--- Exercise instructions ---
1. Check each statement against the text on over-parameterization below, answering yes if it agrees and no if it does not, and quote the exact words that decide it: (a) The author's main goal is to use the theory to make the construction and training of practical deep networks less complex. (b) Over-parameterized models have too few parameters to interpolate training datasets perfectly. (c) The double descent curve showed that over-parameterization well past zero training error improves generalization.
2. In one or two sentences, explain why, according to the text on over-parameterization, classical machine learning expects over-parameterized models to perform poorly on test data.

*** Opening of Excerpt to read ***

My current research is focused on understanding the benefits of over-parameterization in machine learning. In particular, I study implicit regularization and optimization for over-parameterized deep networks. My main goal is to use this theory for over-parameterized systems to reduce complexity in constructing and training deep networks used in practice.

Over-parameterized models are those which have more than enough parameters to perfectly interpolate training datasets (i.e. get 100% training accuracy in classification, get 0 error in regression, etc.). In classical machine learning, it is believed that over-parameterized models can lead to overfitting of the training dataset and will thus generalize poorly (i.e. perform poorly on test data). However, deep learning models used in practice today are over-parameterized yet generalize well (see Zhang et al. 2017), a phenomenon referred to as implicit regularization. Recent work (Belkin et al. 2019) reconciled this difference between theory and practice by introducing the double descent curve, which demonstrated that over-parameterization (well past the point of achieving zero training error) leads to improved generalization.

*** Close of Excerpt to read ***
*** Opening of Data block ***

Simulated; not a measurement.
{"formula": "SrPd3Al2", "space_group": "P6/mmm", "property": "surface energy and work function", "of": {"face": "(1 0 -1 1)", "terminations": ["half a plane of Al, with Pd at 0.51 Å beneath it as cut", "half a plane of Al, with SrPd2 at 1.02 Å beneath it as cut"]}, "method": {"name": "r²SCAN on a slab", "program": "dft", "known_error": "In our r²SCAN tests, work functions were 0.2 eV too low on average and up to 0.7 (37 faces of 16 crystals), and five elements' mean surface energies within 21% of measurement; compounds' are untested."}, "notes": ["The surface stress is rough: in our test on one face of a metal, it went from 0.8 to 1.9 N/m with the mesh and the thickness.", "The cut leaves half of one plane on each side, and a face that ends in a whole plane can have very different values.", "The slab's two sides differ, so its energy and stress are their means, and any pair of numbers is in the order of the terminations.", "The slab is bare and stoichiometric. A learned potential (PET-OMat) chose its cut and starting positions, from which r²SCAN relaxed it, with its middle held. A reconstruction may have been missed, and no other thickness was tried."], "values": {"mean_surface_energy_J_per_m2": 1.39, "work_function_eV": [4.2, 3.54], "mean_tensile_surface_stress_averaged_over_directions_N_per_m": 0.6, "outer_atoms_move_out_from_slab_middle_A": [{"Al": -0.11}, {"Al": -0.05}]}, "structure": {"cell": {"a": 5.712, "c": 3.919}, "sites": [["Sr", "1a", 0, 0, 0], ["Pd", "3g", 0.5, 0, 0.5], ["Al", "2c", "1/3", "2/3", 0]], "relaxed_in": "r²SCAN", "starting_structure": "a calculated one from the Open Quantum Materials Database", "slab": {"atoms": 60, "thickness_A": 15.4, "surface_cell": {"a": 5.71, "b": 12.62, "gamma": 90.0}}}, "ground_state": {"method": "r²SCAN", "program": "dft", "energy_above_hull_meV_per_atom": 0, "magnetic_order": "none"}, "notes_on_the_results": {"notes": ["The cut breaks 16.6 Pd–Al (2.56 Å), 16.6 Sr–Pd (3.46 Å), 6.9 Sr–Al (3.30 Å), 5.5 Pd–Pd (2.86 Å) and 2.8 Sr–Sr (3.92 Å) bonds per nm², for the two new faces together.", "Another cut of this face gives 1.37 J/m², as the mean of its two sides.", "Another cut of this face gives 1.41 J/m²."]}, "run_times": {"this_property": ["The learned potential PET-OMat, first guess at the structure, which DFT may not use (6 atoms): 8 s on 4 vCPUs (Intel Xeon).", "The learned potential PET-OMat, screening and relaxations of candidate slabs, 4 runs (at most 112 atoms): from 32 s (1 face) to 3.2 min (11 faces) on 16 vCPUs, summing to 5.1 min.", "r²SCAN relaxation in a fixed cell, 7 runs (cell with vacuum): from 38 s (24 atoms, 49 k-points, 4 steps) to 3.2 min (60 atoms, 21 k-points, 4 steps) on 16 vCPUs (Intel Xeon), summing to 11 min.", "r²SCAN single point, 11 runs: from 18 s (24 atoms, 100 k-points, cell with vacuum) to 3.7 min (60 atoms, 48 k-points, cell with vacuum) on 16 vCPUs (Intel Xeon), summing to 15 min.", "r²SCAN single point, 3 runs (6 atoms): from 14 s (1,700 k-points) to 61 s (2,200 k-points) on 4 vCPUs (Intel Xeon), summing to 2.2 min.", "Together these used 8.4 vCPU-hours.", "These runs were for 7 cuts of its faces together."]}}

*** Close of Data block ***

--- Exercise answers ---
1.
(a) Yes: "My main goal is to use this theory for over-parameterized systems to reduce complexity in constructing and training deep networks used in practice."
(b) No: "more than enough parameters to perfectly interpolate training datasets"
(c) Yes: "demonstrated that over-parameterization (well past the point of achieving zero training error) leads to improved generalization"

2. Classical machine learning holds that over-parameterized models can lead to overfitting of the training dataset. They are therefore expected to generalize poorly, which means performing poorly on test data.